Retrofit with advanced treatment technology, rebuild, or expand with current technology? Those are the choices that many growing municipalities face as rising water demands and increasingly stringent water regulations compel water managers to boost capacity and quality at their water treatment plants. Making the right decision involves a careful evaluation based on many factors such as construction costs, current and future regulatory requirements, future demand, and projected operational costs, just to name a few.
For the Columbine Water Treatment Plant (WTP), a large 30 mgd dual-media gravity filtration facility in the City of Thornton, CO, retrofitting the existing filter basins with advanced ultrafiltration (UF) membranes was the best way to meet the fiscal, technical, and performance requirements for the 30-year-old facility.
“Our existing site has a great deal of usable space,” said Frank Watt, Water Treatment Plant Supervisor for the City of Thornton. “A retrofit would enable us to quickly and cost-effectively increase both treatment capacity and water quality without building new structures for the process equipment.”
Retrofit Benefits
The retrofit strategy is being increasingly evaluated and implemented by municipalities with aging or underperforming conventional treatment plants. Rather than build a new plant or expand with conventional technology, water managers are choosing to retrofit plants with immersed hollow-fiber UF membranes, and are doubling or even tripling plant output while significantly improving treated water quality. This can often be achieved with little or no expansion of the plant footprint.
For many conventional treatment plants, immersed hollow-fiber membrane cassettes can simply replace granular filter media in the existing basins. During the retrofit process, granular filter media are removed, piping is modified to accommodate the membrane system and increased flow parameters, and pumps and blowers are installed for permeate production, backpulse cleaning, and aeration.

**Task statement:**
Check these three statements against the text about the Columbine Water Treatment Plant. For each one, write yes if it agrees with the text or no if it does not, and quote the words that decide it.
1. The Columbine plant is 30 years old.
2. According to Frank Watt, a retrofit would require new structures for the process equipment.
3. During the retrofit process, granular filter media are taken out.

**Dataset excerpts:**

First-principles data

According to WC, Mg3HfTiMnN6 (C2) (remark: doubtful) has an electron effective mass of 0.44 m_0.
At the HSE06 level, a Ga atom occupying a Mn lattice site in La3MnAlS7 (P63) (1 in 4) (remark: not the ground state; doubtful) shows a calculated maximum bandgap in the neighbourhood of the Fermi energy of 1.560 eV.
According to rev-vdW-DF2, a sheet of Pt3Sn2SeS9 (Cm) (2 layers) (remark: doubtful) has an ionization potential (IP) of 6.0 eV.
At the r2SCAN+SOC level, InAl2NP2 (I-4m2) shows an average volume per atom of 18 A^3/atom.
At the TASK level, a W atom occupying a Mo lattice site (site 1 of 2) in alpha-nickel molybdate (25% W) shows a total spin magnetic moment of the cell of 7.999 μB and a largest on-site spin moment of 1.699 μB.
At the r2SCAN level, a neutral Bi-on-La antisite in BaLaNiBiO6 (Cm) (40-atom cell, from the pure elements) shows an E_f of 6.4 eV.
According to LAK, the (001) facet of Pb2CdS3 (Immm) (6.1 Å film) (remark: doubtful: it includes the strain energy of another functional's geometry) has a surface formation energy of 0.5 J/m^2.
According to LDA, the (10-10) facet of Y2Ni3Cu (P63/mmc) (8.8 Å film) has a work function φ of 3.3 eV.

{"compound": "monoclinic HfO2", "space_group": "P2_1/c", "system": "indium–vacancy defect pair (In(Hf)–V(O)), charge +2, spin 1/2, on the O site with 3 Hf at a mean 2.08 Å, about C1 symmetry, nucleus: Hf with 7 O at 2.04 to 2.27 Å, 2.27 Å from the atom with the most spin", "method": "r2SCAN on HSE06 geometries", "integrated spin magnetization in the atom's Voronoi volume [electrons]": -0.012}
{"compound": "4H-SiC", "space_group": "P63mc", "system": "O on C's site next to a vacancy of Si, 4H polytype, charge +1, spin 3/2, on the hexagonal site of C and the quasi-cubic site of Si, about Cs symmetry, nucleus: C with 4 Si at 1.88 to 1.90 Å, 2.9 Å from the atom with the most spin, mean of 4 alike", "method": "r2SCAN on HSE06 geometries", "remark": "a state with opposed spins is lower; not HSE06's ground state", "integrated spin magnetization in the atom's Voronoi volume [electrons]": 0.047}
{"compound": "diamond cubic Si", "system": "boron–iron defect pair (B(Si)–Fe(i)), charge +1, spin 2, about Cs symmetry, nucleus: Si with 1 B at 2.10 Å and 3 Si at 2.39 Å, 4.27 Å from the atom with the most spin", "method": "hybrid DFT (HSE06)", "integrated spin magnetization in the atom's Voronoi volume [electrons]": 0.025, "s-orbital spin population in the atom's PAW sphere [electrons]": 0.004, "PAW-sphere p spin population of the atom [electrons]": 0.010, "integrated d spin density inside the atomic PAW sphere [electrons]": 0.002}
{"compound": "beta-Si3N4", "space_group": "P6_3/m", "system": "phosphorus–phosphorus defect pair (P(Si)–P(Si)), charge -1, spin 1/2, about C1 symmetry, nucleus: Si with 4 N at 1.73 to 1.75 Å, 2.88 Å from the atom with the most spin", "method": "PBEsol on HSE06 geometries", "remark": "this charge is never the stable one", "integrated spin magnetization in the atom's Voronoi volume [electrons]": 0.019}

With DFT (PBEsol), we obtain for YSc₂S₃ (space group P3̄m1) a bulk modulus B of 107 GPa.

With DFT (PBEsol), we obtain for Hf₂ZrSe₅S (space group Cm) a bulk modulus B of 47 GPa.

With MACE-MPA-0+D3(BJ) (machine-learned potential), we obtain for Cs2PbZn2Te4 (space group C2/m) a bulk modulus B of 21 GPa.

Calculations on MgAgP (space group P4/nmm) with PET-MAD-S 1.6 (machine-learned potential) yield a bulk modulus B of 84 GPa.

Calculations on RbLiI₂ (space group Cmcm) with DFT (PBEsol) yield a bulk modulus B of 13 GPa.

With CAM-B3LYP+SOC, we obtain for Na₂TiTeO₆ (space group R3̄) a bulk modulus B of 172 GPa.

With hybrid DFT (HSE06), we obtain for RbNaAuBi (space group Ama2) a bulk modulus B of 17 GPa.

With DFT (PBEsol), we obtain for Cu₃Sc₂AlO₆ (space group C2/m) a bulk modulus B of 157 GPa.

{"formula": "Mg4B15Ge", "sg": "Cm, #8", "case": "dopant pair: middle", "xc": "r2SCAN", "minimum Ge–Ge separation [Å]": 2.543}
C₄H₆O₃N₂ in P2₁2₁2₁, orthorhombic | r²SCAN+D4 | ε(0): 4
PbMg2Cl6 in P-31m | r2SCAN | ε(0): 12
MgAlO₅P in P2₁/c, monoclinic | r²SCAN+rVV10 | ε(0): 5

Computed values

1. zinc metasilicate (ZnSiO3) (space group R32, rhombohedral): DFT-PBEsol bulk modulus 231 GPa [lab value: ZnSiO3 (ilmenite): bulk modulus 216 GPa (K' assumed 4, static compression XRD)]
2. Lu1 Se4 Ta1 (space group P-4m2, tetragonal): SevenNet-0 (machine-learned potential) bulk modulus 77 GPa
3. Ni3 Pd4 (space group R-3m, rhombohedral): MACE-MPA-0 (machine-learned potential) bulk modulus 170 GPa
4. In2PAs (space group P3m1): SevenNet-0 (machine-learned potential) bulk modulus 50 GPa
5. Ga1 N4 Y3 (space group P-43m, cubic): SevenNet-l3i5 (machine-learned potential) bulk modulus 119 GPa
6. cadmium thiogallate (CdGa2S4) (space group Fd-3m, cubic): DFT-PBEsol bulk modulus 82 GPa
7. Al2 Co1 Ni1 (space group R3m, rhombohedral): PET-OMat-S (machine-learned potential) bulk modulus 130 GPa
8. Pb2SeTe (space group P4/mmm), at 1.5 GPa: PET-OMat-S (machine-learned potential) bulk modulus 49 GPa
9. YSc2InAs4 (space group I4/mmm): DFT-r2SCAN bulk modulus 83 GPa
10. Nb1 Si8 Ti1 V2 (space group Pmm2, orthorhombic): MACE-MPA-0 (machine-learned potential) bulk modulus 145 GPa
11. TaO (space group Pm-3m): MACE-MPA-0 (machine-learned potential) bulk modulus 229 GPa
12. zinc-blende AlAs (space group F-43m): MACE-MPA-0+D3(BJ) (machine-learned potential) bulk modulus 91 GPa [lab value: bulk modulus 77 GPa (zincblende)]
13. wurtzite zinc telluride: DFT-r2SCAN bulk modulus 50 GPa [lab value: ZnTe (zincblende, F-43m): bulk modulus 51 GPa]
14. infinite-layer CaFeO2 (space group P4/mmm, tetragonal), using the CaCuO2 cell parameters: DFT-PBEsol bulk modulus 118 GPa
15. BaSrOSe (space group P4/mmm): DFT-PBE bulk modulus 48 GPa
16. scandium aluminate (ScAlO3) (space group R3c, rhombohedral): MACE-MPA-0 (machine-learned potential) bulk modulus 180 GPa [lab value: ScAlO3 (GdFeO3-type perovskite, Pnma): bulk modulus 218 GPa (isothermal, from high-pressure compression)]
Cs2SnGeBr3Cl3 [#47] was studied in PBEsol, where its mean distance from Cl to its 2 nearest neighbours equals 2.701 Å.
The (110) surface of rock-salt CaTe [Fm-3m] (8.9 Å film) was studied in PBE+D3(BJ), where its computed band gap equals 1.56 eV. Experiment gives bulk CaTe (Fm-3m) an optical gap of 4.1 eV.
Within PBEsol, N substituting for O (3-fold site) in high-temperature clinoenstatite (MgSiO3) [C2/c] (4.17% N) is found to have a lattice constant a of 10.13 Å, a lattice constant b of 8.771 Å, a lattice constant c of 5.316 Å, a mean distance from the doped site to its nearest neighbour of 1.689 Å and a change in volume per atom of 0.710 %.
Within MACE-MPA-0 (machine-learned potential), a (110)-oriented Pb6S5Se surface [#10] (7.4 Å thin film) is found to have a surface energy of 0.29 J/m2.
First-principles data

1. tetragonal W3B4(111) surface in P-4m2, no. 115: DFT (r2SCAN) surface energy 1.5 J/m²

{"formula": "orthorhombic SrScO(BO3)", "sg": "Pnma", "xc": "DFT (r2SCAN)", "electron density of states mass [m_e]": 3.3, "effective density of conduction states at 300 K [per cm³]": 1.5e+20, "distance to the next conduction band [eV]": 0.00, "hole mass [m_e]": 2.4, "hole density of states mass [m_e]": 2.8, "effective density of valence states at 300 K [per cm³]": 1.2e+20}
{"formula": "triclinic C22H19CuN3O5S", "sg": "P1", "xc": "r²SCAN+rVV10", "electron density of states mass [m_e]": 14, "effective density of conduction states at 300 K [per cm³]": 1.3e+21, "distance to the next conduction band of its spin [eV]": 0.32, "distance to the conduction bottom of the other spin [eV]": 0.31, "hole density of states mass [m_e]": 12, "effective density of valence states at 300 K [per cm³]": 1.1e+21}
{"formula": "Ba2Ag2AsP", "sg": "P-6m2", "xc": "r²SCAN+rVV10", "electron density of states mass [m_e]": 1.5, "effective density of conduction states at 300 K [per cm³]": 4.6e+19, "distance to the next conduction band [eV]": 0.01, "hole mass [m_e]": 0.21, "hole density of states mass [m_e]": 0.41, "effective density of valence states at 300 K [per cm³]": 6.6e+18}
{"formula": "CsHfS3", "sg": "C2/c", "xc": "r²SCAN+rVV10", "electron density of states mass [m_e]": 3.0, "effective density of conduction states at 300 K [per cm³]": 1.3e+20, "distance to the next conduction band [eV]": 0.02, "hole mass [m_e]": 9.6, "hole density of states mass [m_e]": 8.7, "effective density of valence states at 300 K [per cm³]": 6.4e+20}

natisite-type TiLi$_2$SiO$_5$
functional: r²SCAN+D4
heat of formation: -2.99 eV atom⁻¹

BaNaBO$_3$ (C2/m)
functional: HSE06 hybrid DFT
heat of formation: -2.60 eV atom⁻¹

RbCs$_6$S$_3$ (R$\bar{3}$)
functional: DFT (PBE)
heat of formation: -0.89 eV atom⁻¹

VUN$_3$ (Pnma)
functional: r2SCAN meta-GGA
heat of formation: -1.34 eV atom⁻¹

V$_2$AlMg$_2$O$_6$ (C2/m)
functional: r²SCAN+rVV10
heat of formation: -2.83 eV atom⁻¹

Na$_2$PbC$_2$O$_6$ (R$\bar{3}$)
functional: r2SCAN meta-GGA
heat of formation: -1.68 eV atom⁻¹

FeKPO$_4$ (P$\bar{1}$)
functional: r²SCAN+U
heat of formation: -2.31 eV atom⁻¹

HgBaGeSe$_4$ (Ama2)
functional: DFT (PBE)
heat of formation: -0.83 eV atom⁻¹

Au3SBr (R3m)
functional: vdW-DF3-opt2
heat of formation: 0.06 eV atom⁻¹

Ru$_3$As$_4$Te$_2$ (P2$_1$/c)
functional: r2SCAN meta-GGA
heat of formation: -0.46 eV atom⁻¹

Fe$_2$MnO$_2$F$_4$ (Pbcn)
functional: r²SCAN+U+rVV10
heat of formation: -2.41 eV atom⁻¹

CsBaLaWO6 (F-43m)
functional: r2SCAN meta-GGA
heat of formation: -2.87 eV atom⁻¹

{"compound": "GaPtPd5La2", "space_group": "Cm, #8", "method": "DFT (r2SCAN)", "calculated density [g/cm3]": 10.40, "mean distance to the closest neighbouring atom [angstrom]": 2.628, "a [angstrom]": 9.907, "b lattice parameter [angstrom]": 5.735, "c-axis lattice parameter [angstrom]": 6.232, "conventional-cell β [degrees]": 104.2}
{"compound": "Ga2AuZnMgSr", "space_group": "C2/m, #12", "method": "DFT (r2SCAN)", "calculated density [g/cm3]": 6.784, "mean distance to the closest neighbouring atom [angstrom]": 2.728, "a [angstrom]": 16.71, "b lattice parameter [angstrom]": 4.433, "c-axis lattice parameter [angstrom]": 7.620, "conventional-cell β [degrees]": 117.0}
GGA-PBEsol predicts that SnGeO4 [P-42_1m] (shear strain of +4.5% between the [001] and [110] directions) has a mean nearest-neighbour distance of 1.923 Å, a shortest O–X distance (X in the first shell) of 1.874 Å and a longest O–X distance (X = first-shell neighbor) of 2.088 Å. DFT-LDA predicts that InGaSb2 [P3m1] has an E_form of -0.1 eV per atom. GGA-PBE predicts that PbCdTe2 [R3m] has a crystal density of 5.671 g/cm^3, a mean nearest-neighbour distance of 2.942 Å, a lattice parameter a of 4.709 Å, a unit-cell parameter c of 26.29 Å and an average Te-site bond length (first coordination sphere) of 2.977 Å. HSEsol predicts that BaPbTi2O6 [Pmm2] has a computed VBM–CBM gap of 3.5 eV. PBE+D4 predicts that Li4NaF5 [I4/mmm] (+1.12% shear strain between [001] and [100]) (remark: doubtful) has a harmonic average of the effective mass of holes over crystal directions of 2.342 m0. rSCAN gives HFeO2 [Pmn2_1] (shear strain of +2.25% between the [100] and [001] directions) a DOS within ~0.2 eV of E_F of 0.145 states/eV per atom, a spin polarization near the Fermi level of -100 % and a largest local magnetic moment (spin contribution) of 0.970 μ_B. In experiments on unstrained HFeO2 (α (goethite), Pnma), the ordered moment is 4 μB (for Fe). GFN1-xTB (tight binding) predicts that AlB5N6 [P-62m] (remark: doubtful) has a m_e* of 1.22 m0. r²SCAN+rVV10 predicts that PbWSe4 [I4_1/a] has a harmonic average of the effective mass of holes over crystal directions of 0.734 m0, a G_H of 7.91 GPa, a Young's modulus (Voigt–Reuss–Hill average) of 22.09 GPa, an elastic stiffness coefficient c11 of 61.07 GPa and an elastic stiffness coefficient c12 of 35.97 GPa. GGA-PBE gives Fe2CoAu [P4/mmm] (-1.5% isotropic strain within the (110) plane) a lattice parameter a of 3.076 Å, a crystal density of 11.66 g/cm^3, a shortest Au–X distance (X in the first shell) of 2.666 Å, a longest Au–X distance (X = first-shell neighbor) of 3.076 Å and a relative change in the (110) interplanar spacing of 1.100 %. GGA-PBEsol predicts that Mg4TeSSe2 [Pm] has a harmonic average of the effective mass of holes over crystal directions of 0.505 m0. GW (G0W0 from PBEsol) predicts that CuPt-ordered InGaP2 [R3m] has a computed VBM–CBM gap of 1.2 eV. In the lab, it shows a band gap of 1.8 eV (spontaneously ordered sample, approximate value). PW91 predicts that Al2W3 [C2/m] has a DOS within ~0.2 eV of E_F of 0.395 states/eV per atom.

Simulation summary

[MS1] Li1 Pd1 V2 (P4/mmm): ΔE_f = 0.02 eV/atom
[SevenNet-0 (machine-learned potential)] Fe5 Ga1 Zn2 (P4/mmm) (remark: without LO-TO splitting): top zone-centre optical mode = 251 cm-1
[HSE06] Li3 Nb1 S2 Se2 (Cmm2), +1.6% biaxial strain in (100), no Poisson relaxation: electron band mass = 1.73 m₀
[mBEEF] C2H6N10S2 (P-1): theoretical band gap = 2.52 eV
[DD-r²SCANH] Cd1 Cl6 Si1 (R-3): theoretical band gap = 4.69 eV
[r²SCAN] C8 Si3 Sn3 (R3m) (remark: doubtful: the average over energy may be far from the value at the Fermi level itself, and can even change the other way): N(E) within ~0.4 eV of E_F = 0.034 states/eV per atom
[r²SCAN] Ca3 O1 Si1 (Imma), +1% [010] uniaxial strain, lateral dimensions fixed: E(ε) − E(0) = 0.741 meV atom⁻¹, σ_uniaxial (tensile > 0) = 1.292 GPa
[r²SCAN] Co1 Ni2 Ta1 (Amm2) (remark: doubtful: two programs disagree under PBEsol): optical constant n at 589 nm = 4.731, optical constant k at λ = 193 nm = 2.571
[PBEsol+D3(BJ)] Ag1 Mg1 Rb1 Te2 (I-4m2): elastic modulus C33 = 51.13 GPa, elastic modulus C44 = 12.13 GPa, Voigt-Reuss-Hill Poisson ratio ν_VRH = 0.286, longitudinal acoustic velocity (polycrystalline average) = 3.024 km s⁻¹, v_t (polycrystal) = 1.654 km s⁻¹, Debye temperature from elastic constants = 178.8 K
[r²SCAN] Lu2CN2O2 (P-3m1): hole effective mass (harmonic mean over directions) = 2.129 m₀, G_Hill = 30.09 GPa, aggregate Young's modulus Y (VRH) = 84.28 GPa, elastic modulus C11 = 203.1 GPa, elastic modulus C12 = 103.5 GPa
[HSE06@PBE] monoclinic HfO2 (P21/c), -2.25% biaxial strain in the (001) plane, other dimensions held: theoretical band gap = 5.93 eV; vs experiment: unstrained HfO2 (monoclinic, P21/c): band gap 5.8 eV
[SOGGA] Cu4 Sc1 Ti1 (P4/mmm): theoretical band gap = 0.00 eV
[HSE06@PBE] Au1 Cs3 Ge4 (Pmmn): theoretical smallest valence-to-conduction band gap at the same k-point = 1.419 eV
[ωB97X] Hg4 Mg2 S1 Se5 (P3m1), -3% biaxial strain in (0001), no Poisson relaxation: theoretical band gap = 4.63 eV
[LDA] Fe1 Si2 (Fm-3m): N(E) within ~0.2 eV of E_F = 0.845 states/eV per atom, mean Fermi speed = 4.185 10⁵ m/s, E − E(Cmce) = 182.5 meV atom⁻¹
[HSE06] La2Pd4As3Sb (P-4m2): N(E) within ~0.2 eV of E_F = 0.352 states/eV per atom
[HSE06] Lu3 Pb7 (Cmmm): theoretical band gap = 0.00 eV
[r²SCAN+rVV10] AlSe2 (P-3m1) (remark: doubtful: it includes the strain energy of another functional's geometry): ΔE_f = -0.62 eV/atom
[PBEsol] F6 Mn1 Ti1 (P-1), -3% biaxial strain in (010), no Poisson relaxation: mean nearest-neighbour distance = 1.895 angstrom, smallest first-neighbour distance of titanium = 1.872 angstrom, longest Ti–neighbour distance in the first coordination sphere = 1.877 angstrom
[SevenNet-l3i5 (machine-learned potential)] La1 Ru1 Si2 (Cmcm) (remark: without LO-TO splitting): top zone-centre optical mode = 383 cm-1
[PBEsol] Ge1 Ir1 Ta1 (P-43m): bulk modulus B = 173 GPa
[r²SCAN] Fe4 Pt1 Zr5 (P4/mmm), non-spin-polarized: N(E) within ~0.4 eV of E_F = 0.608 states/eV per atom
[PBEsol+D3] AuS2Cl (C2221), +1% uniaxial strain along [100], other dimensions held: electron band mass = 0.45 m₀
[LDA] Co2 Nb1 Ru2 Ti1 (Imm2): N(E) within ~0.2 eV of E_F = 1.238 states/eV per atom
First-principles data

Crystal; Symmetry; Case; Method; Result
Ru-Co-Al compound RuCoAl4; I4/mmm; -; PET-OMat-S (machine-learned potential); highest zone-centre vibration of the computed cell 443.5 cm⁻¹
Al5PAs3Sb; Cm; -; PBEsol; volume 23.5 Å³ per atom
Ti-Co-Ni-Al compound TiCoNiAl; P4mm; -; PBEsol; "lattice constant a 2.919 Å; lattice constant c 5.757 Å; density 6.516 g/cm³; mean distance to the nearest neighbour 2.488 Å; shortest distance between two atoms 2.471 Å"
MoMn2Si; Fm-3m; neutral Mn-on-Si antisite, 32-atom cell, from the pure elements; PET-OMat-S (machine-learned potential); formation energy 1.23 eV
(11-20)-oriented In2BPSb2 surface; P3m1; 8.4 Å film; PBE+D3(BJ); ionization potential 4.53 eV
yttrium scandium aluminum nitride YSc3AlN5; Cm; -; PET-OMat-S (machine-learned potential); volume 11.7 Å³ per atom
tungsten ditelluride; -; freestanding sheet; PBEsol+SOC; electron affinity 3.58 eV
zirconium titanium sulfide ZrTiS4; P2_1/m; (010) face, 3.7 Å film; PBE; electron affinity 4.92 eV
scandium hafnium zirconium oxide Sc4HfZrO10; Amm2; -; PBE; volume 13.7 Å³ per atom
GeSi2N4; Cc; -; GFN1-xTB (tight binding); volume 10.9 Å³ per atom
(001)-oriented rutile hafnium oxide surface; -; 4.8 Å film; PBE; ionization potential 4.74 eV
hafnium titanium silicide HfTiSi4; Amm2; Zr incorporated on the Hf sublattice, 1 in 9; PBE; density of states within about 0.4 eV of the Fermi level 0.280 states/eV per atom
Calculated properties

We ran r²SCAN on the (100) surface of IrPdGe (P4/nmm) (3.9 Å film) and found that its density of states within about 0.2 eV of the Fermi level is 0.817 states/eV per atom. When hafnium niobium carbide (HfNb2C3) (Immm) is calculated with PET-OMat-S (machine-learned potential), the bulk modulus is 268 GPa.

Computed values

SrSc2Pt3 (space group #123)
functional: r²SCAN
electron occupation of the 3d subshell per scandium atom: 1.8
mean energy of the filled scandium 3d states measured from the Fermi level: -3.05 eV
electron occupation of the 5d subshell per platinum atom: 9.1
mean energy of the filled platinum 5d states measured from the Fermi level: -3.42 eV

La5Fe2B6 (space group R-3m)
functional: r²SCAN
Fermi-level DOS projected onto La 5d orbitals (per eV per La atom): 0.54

**Completed exercise:**
1. Yes: "the 30-year-old facility"
2. No: "without building new structures for the process equipment"
3. Yes: "granular filter media are removed"